Anyone who thinks I’m boasting about living in South Florida doesn’t know me. (Generally, if in doubt, assume I’m being sarcastic.) Like most Floridians, I come from the Northeast, and I’m used to more temperature-diversity. For several years after moving down here, I over-asserted my home town pride in an effort to alienate everyone I would meet. I would work Philly into every conversation, sometimes nonsensically, like Diane Keaton’s character in Manhattan. “I’m from Philly…I love bread!” Now I’ve been here close to 5 years, and I can honestly say that I’m over it. I don’t pine for Philly anymore. Now, I just miss the cold.
My family spent this past weekend in the mountains in upstate Pa, the Poconos, to attend a wedding. We stayed lakeside in a campsite cabin allegedly built pre-civil war. Driving up I-476, the Northeast Extension of the Pa. Turnpike, we all stared at the hills we were driving around, and at one point through, and we checked out all the red and orange leaves falling on the grass, the trees that only grow up north.
On Sunday, the day we left, we woke up to see from our windows steam rising off the lake.
Although the day was going to hit the mid 60’s, the temperature in the morning was in the high 40’s.
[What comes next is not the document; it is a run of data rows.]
r²SCAN shifted to the HSE06 gap gives RuPSe (P21/c, monoclinic) a RI (long-wavelength limit) of 4.06, an ε∞ of 16.4, a 589 nm refractive index of 4.50, a long-wavelength Δn of 0.099, a refractive-index anisotropy at 589 nm of 1.150 and a direct-transition absorption onset at α = 1 × 10⁴ cm⁻¹ of 1.56 eV.
r²SCAN+rVV10 shifted to the HSE06 gap predicts that C4H6AgN3O3S (P-1) has a RI (long-wavelength limit) of 1.79, an ε∞ of 3.20, a 589 nm refractive index of 1.82, a long-wavelength Δn of 0.316, a refractive-index anisotropy at 589 nm of 0.343 and an Abbe number of 32.
r²SCAN+rVV10 shifted to the HSE06 gap gives Cs2RaI4 (C2/m, monoclinic) a RI (long-wavelength limit) of 1.82, an ε∞ of 3.30, a 589 nm refractive index of 1.86, a long-wavelength Δn of 0.024, a refractive-index anisotropy at 589 nm of 0.025 and an Abbe number of 25.
r²SCAN+rVV10 shifted to the HSE06 gap gives BaSrMgTe3 (Pnma, orthorhombic) a RI (long-wavelength limit) of 2.44, an ε∞ of 5.94, a 589 nm refractive index of 2.63, a long-wavelength Δn of 0.007, a refractive-index anisotropy at 589 nm of 0.015 and a direct-transition absorption onset at α = 1 × 10⁴ cm⁻¹ of 2.68 eV.
r²SCAN+rVV10 shifted to the HSE06 gap gives Cs3Ce2AcTe6 (C2/m, monoclinic) a RI (long-wavelength limit) of 2.20, an ε∞ of 4.84, a 589 nm refractive index of 2.31, a long-wavelength Δn of 0.083, a refractive-index anisotropy at 589 nm of 0.110 and a direct-transition absorption onset at α = 1 × 10⁴ cm⁻¹ of 3.62 eV.
r²SCAN+U shifted to the HSE06 gap gives Li3Co4O8 (R-3m, rhombohedral) a RI (long-wavelength limit) of 2.36, an ε∞ of 5.58, a 589 nm refractive index of 2.52, a long-wavelength Δn of 0.310, a refractive-index anisotropy at 589 nm of 0.368 and an Abbe number of 9.4.
r²SCAN+rVV10 shifted to the HSE06 gap gives InIrF6 (C2/m, monoclinic) a RI (long-wavelength limit) of 1.67, an ε∞ of 2.78, a 589 nm refractive index of 1.69, a long-wavelength Δn of 0.145, a refractive-index anisotropy at 589 nm of 0.166 and an Abbe number of 35.
r²SCAN shifted to the HSE06 gap predicts that ScOsH5 (Cmcm) has a RI (long-wavelength limit) of 3.00, an ε∞ of 9.02, a 589 nm refractive index of 3.48, a long-wavelength Δn of 0.257, a refractive-index anisotropy at 589 nm of 0.742 and a direct-transition absorption onset at α = 1 × 10⁴ cm⁻¹ of 2.31 eV.
r²SCAN+U shifted to the HSE06 gap predicts that PrCoIrO6 (P312, trigonal) has a RI (long-wavelength limit) of 2.60, an ε∞ of 6.75, a 589 nm refractive index of 3.17, a long-wavelength Δn of 0.117, a refractive-index anisotropy at 589 nm of 0.319 and a direct-transition absorption onset at α = 1 × 10⁴ cm⁻¹ of 1.92 eV.
r²SCAN+rVV10 shifted to the HSE06 gap gives Tl2CeGeS4 (P2/m) a RI (long-wavelength limit) of 3.21, an ε∞ of 10.3, a 589 nm refractive index of 3.39, a long-wavelength Δn of 0.166, a refractive-index anisotropy at 589 nm of 0.195 and a direct-transition absorption onset at α = 1 × 10⁴ cm⁻¹ of 1.19 eV.
r²SCAN shifted to the HSE06 gap predicts that LiCa2NSe (P4/mmm, tetragonal) has a RI (long-wavelength limit) of 2.32, an ε∞ of 5.36, a 589 nm refractive index of 2.49, a long-wavelength Δn of 0.170, a refractive-index anisotropy at 589 nm of 0.240 and a direct-transition absorption onset at α = 1 × 10⁴ cm⁻¹ of 1.92 eV.
r²SCAN+rVV10 shifted to the HSE06 gap predicts that SnSbF5 (Pbcm, orthorhombic) has a RI (long-wavelength limit) of 1.78, an ε∞ of 3.18, a 589 nm refractive index of 1.82, a long-wavelength Δn of 0.058, a refractive-index anisotropy at 589 nm of 0.066 and an Abbe number of 28.
r²SCAN+rVV10 shifted to the HSE06 gap gives Cs2Se2O5 (Cm, monoclinic) a RI (long-wavelength limit) of 1.76, an ε∞ of 3.10, a 589 nm refractive index of 1.79, a long-wavelength Δn of 0.139, a refractive-index anisotropy at 589 nm of 0.148 and an Abbe number of 35.
r²SCAN+rVV10 shifted to the HSE06 gap predicts that KCu2OsBr8 (P-1, triclinic) has a RI (long-wavelength limit) of 2.72, an ε∞ of 7.40, a 589 nm refractive index of 1.88, a long-wavelength Δn of 1.223, a refractive-index anisotropy at 589 nm of 0.816 and a direct-transition absorption onset at α = 1 × 10⁴ cm⁻¹ of 0.89 eV.
r²SCAN shifted to the HSE06 gap predicts that scandium carbodiimide (C2/m, monoclinic) has a RI (long-wavelength limit) of 2.26, an ε∞ of 5.13, a 589 nm refractive index of 2.37, a long-wavelength Δn of 0.930, a refractive-index anisotropy at 589 nm of 1.069 and an Abbe number of 15.
r²SCAN+rVV10 shifted to the HSE06 gap gives Rb2Mn3Se4 (Ibam, orthorhombic) a RI (long-wavelength limit) of 2.18, an ε∞ of 4.74, a 589 nm refractive index of 2.29, a long-wavelength Δn of 0.063, a refractive-index anisotropy at 589 nm of 0.078 and an Abbe number of 14.
r²SCAN+rVV10 shifted to the HSE06 gap gives Sr3CaSb2S (Immm, orthorhombic) a RI (long-wavelength limit) of 2.79, an ε∞ of 7.81, a 589 nm refractive index of 3.54, a long-wavelength Δn of 0.155, a refractive-index anisotropy at 589 nm of 0.412 and a direct-transition absorption onset at α = 1 × 10⁴ cm⁻¹ of 1.75 eV.
r²SCAN+rVV10 shifted to the HSE06 gap predicts that C8H16Cl2O2Pt (C2/c, monoclinic) has a RI (long-wavelength limit) of 1.72, an ε∞ of 2.97, a 589 nm refractive index of 1.76, a long-wavelength Δn of 0.112, a refractive-index anisotropy at 589 nm of 0.128 and an Abbe number of 32.
r²SCAN shifted to the HSE06 gap predicts that NaTbGeO4 (Pnma, orthorhombic) has a RI (long-wavelength limit) of 1.72, an ε∞ of 2.97, a 589 nm refractive index of 1.75, a long-wavelength Δn of 0.028, a refractive-index anisotropy at 589 nm of 0.029 and an Abbe number of 50.
r²SCAN+U shifted to the HSE06 gap gives Li2Fe4O3F8 (P-1) a RI (long-wavelength limit) of 1.73, an ε∞ of 3.00, a 589 nm refractive index of 1.78, a long-wavelength Δn of 0.154, a refractive-index anisotropy at 589 nm of 0.185 and an Abbe number of 19.
r²SCAN+rVV10 shifted to the HSE06 gap predicts that RbAgCdSe2 (Cmme, orthorhombic) has a RI (long-wavelength limit) of 2.33, an ε∞ of 5.43, a 589 nm refractive index of 2.49, a long-wavelength Δn of 0.068, a refractive-index anisotropy at 589 nm of 0.113 and a direct-transition absorption onset at α = 1 × 10⁴ cm⁻¹ of 2.98 eV.
r²SCAN+rVV10 shifted to the HSE06 gap predicts that NaTlPuBr6 (P-31c, trigonal) has a RI (long-wavelength limit) of 1.99, an ε∞ of 3.95, a 589 nm refractive index of 1.94, a long-wavelength Δn of 0.048, a refractive-index anisotropy at 589 nm of 0.086 and a direct-transition absorption onset at α = 1 × 10⁴ cm⁻¹ of 1.48 eV.
r²SCAN shifted to the HSE06 gap predicts that melilite-type Ba2ZnGe2OS6 has a RI (long-wavelength limit) of 2.11, an ε∞ of 4.45, a 589 nm refractive index of 2.18, a long-wavelength Δn of 0.082, a refractive-index anisotropy at 589 nm of 0.091 and an Abbe number of 21.
r²SCAN shifted to the HSE06 gap predicts that thulium(III) sulfide (P21/m, monoclinic) has a RI (long-wavelength limit) of 2.50, an ε∞ of 6.25, a 589 nm refractive index of 2.66, a long-wavelength Δn of 0.027, a refractive-index anisotropy at 589 nm of 0.036 and a direct-transition absorption onset at α = 1 × 10⁴ cm⁻¹ of 2.60 eV.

In fall when I was young, my family would never miss the Eagles game. The NL East Eagles usually played at 1 pm, so there would be time before and after the game to play outside. Years later, at this wedding, standing on a soccer field right by where the tented reception was taking place and watching my kids run frantically, pretending they were all “My Little Ponies” playing soccer, those Sundays in fall came back to me. I recalled playing outside in the slight chill on a game day Sunday. I celebrated that it was not a school day, I celebrated the Eagles’ victory (of course they won), and unconsciously, I celebrated the fact the air felt so good.
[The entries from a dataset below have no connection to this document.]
Calculations on CuHf$_2$Sb$_3$ in P$\bar{4}$m2 with MACE-MPA-0 (machine-learned potential) yield a heat of formation of -0.37 eV atom⁻¹.
Calculations on CuGa2Te4 in P-42m with HSE06 (remark: doubtful: it includes the strain energy of another functional's geometry) yield a heat of formation of -0.32 eV atom⁻¹.
With PET-OMAD-S (machine-learned potential), we obtain for Au$_2$Ag$_6$Sb in Immm a heat of formation of 0.02 eV atom⁻¹.
Calculations on SrNiGa$_6$ in P4/mmm with r2SCAN yield a heat of formation of -0.42 eV atom⁻¹.
With PBEsol, we obtain for Ce2HfO6 in P-3m1 a heat of formation of -3.47 eV atom⁻¹.
With PBEsol, we obtain for CaTiIrAl in P$\bar{4}$2m a heat of formation of -0.35 eV atom⁻¹.
Calculations on lead sulfide in I4/mmm with r2SCAN+rVV10 yield a heat of formation of -0.72 eV atom⁻¹. As measured, PbS (Fm-3m) has a formation enthalpy of -98.32 kJ/mol (single crystal, 298.15 K).
Calculations on InAl$_2$B$_5$N$_8$ in P3m1 with HSE06+D3(BJ) yield a heat of formation of -0.19 eV atom⁻¹.
With HSE06, we obtain for Ru$_5$Co$_2$Ni$_5$ in C2/m (remark: doubtful: it includes the strain energy of another functional's geometry) a heat of formation of 0.16 eV atom⁻¹.
Calculations on Ta$_2$CoSi$_2$ in P4/mbm with PBEsol yield a heat of formation of -0.54 eV atom⁻¹.
Calculations on Ti$_2$HfC in P6$_3$/mmc with OFR2 yield a heat of formation of -0.53 eV atom⁻¹.
With PBEsol, we obtain for Ta$_4$CoFe$_3$ in P4/mmm a heat of formation of -0.16 eV atom⁻¹.
With MACE-MPA-0 (machine-learned potential), we obtain for CsGeSbCl6 in P312 a heat of formation of -1.25 eV atom⁻¹.
Calculations on orthorhombic Mn<sub>2</sub>WMgB<sub>4</sub> in Pmmm, no. 47 with r2SCAN yield a heat of formation of -0.18 eV atom⁻¹.
Calculations on CdHg3S2Te2 in R3m with PBEsol yield a heat of formation of -0.18 eV atom⁻¹.
Calculations on PbAl$_2$ZrO$_6$ in R32 with LAK yield a heat of formation of -2.83 eV atom⁻¹.
With PBEsol, we obtain for BaAg$_2$GeSSe$_3$ in P1 a heat of formation of -0.72 eV atom⁻¹.
Calculations on Au$_2$CuIn$_4$ in R$\bar{3}$m with r2SCAN+rVV10 yield a heat of formation of -0.20 eV atom⁻¹.
With PET-OMat-S (machine-learned potential), we obtain for NpMn$_2$ in Fd$\bar{3}$m a heat of formation of 0.09 eV atom⁻¹.
With r2SCAN, we obtain for Mn$_3$Ni$_2$ in P4/mmm (remark: doubtful: it relaxed to a cell whose proportions differ from the given one's by over 8%) a heat of formation of -0.22 eV atom⁻¹.
With PET-OMat-S (machine-learned potential), we obtain for Co$_3$Cu$_7$ in C2/m a heat of formation of 0.16 eV atom⁻¹.
Calculations on C$_{10}$H$_8$Br$_2$F$_2$Sb$_2$Pt in P$\bar{1}$ with HSE06 (remark: doubtful: it includes the strain energy of another functional's geometry) yield a heat of formation of -0.01 eV atom⁻¹.
With OFR2, we obtain for Zr$_3$VGa$_2$C$_2$ in P$\bar{3}$m1 (remark: doubtful: it includes the strain energy of another functional's geometry) a heat of formation of -0.71 eV atom⁻¹.
With PET-OMat-S (machine-learned potential), we obtain for LaCo$_2$Ga$_2$ in P4/nmm a heat of formation of -0.36 eV atom⁻¹.
Calculations on RuCo$_3$Al$_4$ in P4/mmm with r2SCAN yield a heat of formation of -0.60 eV atom⁻¹.
With r2SCAN, we obtain for ZnIrCl$_6$ in R$\bar{3}$ a heat of formation of -0.79 eV atom⁻¹.
With SCAN+rVV10, we obtain for AgCl$_4$ in C2/m (remark: doubtful: it includes the strain energy of another functional's geometry) a heat of formation of -0.33 eV atom⁻¹.
Calculations on Ag2BiSbO4 in C2 with MACE-MPA-0+D3(BJ) (machine-learned potential) (remark: doubtful: it relaxed to a cell whose proportions differ from the given one's by over 8%) yield a heat of formation of -0.95 eV atom⁻¹.
With LDA, we obtain for As$_3$SeS$_2$Cl$_3$ in P1 (P1 ordering, 33% unlike pairs) (remark: doubtful: it includes the strain energy of another functional's geometry) a heat of formation of -0.53 eV atom⁻¹.
Calculations on Zr$_2$AlC MAX phase with r2SCAN yield a heat of formation of -0.78 eV atom⁻¹.
With TM, we obtain for Ba3SrFe2O9 in P-3m1 (remark: doubtful: it includes the strain energy of another functional's geometry) a heat of formation of -2.21 eV atom⁻¹.
Calculations on CsRbHg$_4$As$_2$ in Pmm2 with MACE-MPA-0 (machine-learned potential) yield a heat of formation of -0.14 eV atom⁻¹.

For different reasons, South Florida is a great place to live. My kids may not feel that brisk Autumn air very often, but they can play soccer outside any day of the year. If they get too cold, I turn up the AC. Also, we have beaches, palm trees, all that stuff that brings everyone down here all winter. But I can’t help but feel my kids are missing something. In my arrogance, I had the impression when I moved here we northerners were hardier, stronger, since we were able to withstand a more adverse climate. (You ever see a Floridian in the Pa. winter? Hysterical.) That’s probably nonsense, especially since most northerners spend their winters complaining about how cold it is.
The secret to the cold weather is, stop talking about it and thinking about it. Just go about your business and it’s much less of a problem. (Easy for me to say: I gather many of you are from Michigan, and my impression of Michigan winter is that it’s Pennsylvania winter times Alaska.) If at all possible, enjoy the coming cold weather. I never understood when people would say, “I can never live in Florida/California. I would miss the seasons.” Now I do.